BREAKING: Magistrate Has Egrant Docs Which Did Not Originate From Russian Whistleblower
The magistrate conducting an inquiry into the Egrant story is in possession of at least one copy of a declaration of trust allegedly showing the Panama company belongs to the Prime Minister’s wife, which did not originate from Russian whistleblower Maria Efimova.
During last summer’s heated PN leadership contest, Daphne Caruana Galizia revealed that then Malta Independent editor-in-chief Pierre Portelli had given magistrate Aaron Bugeja a copy of the scanned documents of the declarations of trust for Egrant. Contacted by Lovin Malta, Portelli, now the PN’s media chief, confirmed this is indeed true. Asked if he had obtained the documents from Efimova, Caruana Galizia or former police officer and FIAU official Jonathan Ferris, Portelli said that none one of them was his source.
On 1st June, two days before the general election, Portelli said on Xtra that he had seen the mysterious declarations of trust with his own eyes. He was defending Efimova for not producing the documents during an exclusive interview she had given on The Malta Independent’s online programme Indepth. He revealed that Efimova told him that she couldn’t publish them because the Russian embassy had warned her that doing so would go against Aaron Bugeja’s advice.

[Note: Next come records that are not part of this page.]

Computed values

| Compound | Space group | System | expt. | Method | Remark | Result |
|---|---|---|---|---|---|---|
| orthorhombic silver gold sulfide AgAu₃S₈ | Amm2 | - | - | AM05 | - | density of states within about 0.4 eV of the Fermi energy 0.321 states/eV per atom |
| C36 Co₂Ti | - | uniaxially strained by -2% along [0001] | - | DFT-PBEsol | - | density of states within about 0.4 eV of the Fermi energy 1.349 states/eV per atom; spin polarisation near the Fermi level -10.27 %; highest spin magnetic moment among all atomic sites 0.479 μB; elastic strain energy 4.847 meV per atom; axial stress under uniaxial loading (tensile positive) -6.771 GPa |
| tetragonal palladium selenide PdSe | P4₂/m | - | - | DFT-PBE | - | density of states within about 0.4 eV of the Fermi energy 0.229 states/eV per atom |
| Be12Ni | I4/mmm | - | - | DFT-PBEsol | doubtful: the average over energy may be far from the value at the Fermi level itself, and can even change the other way | density of states within about 0.4 eV of the Fermi energy 0.178 states/eV per atom |
| hexagonal vanadium tungsten molybdenum sulfide V₂WMoS₈ | P6̄m2 | uniaxially strained by +2% along [11̄00] | - | PBE+D3(BJ) | - | density of states within about 0.4 eV of the Fermi energy 0.290 states/eV per atom; spin polarisation near the Fermi level -21.61 %; highest spin magnetic moment among all atomic sites 0.628 μB; elastic strain energy 4.100 meV per atom; axial stress under uniaxial loading (tensile positive) 3.839 GPa |
| Ta8C5 | R-3m | - | - | DFT-PBEsol | - | density of states within about 0.4 eV of the Fermi energy 0.424 states/eV per atom |
| Sc5Y2N7 | C2/m | on the lattice of Sc5In2N7 | - | DFT-PBEsol | - | density of states within about 0.4 eV of the Fermi energy 0.044 states/eV per atom |
| trigonal CNNbTa | P3m1 | - | - | DFT (r2SCAN) | - | density of states within about 0.4 eV of the Fermi energy 0.476 states/eV per atom |
| orthorhombic Ti-Mo-Al compound TiMoAl₂ | Amm2 | - | - | DFT-PBEsol | - | density of states within about 0.4 eV of the Fermi energy 0.770 states/eV per atom |
| orthorhombic Mn-Co-Pt-Pd compound MnCoPtPd | Pmm2 | uniaxially strained by -0.5% along [100] | - | DFT-PBE | - | density of states within about 0.4 eV of the Fermi energy 1.040 states/eV per atom; highest spin magnetic moment among all atomic sites 3.609 μB; elastic strain energy 0.283 meV per atom; axial stress under uniaxial loading (tensile positive) -1.162 GPa |
| monoclinic copper indium aluminum oxide CuIn₂Al₃O₈ | Cm | - | - | DFT (r2SCAN) | doubtful | density of states within about 0.4 eV of the Fermi energy 0.095 states/eV per atom |
| tetragonal B₂Fe₅P | I4/mcm | - | ordered moment 1.73 μB (tetragonal, for Fe, magnetization) | DFT-PBEsol | - | density of states within about 0.4 eV of the Fermi energy 0.938 states/eV per atom; spin polarisation near the Fermi level -40.26 %; highest spin magnetic moment among all atomic sites 1.755 μB |
| rhombohedral sodium iron oxide NaFeO₂ | R3̄m | antiferromagnetic order between adjacent (112̄0) planes | - | rev-vdW-DF2 | doubtful | density of states within about 0.4 eV of the Fermi energy 0.655 states/eV per atom |
| hexagonal scandium manganese cobalt telluride Sc₁₂MnCoTe₄ | P6̄2m | at 6 gigapascals | - | DFT-PBE | - | density of states within about 0.4 eV of the Fermi energy 0.967 states/eV per atom |
| trigonal CN₂TiW₂ | P3m1 | at 2 gigapascals | - | SCAN | - | density of states within about 0.4 eV of the Fermi energy 0.475 states/eV per atom |
| hexagonal ordered Ba₀.₅Sr₀.₅Au₅ | P6/mmm | uniaxially strained by -0.8% along [0001] | - | WC | - | density of states within about 0.4 eV of the Fermi energy 0.368 states/eV per atom |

Within HSE06+D3(BJ), a neutral S vacancy (site 5 of 5) in Hf2Sn2S5Se3 (P3m1) (48-atom cell, from the pure elements) (remark: doubtful: it includes the strain energy of another functional's geometry) is found to have a ΔE_f of 5.02 eV.
Within r²SCAN, a neutral Cl vacancy in K2AgVCl6 (P-3m1) (30-atom cell, from the pure elements) (remark: doubtful: the reference from which the result counts may be unsound) is found to have a ΔE_f of 1.66 eV.
A neutral O interstitial in NaAlPO4F (C2/c) (48-atom cell, from the pure elements) was studied in TM (remark: doubtful: it includes the strain energy of another functional's geometry), where its ΔE_f equals 2.21 eV.
Within LDA, Mg_Pd× in cubic MgZrPdCu (F-43m, cubic) (relative to the pure elements, supercell of 32 atoms) (remark: doubtful: it includes the strain energy of another functional's geometry) is found to have a ΔE_f of 1.64 eV.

Portelli now confirmed with Lovin Malta that, while he had asked Efimova for a copy of these documents during the interview, the whistleblower refused to show them to him, citing advice from the Russian embassy. Yet the then newspaper editor-in-chief still managed to see a copy of the documents on the iPad of a second source.
PN media chief Pierre Portelli
After Portelli announced on Xtra that he had seen the documents, he was summoned to Aaron Bugjea as part of his inquiry, which has been ongoing since last April.
“I told Bugeja that a source had shown me the documents and he demanded I reveal my source, citing national security laws,” Portelli. “I refused to do so, but I told him I would ask my source for a copy of the declaration of trust. My source complied and I returned to Bugeja with this copy.”
Questioned whether his decision not to publish a copy of the declaration of trust in The Malta Independent reflected his personal uncertainty of the veracity of the documents, Portelli said he thought it was more important for the magistrate to investigate it personally.
Magistrate Aaron Bugeja has been conducting an inquiry into the Egrant story since April
The copies of the declarations of trust have never been published, but Caruana Galizia said a copy of it has been “scanned and uploaded to the cloud” and published a transcript of them on her blog. In an interview with the Malta Independent last April, which the newspaper later deleted following legal threats from Pilatus Bank, Efimova said she scanned the documents after stumbling upon them by chance in a safe that had been placed in the kitchen of her then employer Pilatus Bank.
“I don’t know what I was looking for, maybe familiar names, she said. “Then I saw two declarations of trust with the name ‘Muscat’. I hadn’t been in the country long enough to know that it is quite a common name here. I recognised it because it is the Prime Minister’s name. The company name was Egrant Inc and I knew that name because it was on my list. This was still before the Panamas Papers broke, so I had no idea of the significance of it.”
Last year, Daphne Caruana Galizia described Efimova as the main source of most of her Pilatus Bank reports, including the Egrant documents.
However, the story took a twist on Sunday, when Efimova told journalist-blogger Manuel Delia that Caruana Galizia already had a copy of the Egrant declaration of trust when the two met up. This would mean that Caruana Galizia had received a copy of the declaration of trust from an unknown source and then met up with Efimova to corroborate the story.
“When we met for the first time, [Caruana Galizia] already had copies of those declarations of trust,” Efimova said. “She showed them to me and asked me whether they are true and whether I had seen them in the bank, and I told her that yes, I had seen those very same declarations.”
During the interview, Efimova confirmed she had no documentation in hand when Delia specifically asked her whether she had any documents of suspicious transactions at Pilatus Bank. However, Joseph Muscat took it as proof that Efimova was backtracking on her claim that she had proof of the Egrant declaration of trust.
Efimova was in the news again today after a Cypriot newspaper reported she had been issued with a European arrest warrant by the Cypriot police after the director of a company she used to work for until 2014 reported her for stealing from the company. Efimova questioned why she is only being charged with this crime four years later, and suggested it could be linked to the fact that the director in question, Natalia Antoniou, also works for a Limassol-based law firm where she has served a particular Azeri client.
However, Antoniou told The Cyprus Business Mail that she had filed the complaint which led to the European arrest warrant four years ago on the instructions of the ultimate beneficial owner of Efimova’s former employer.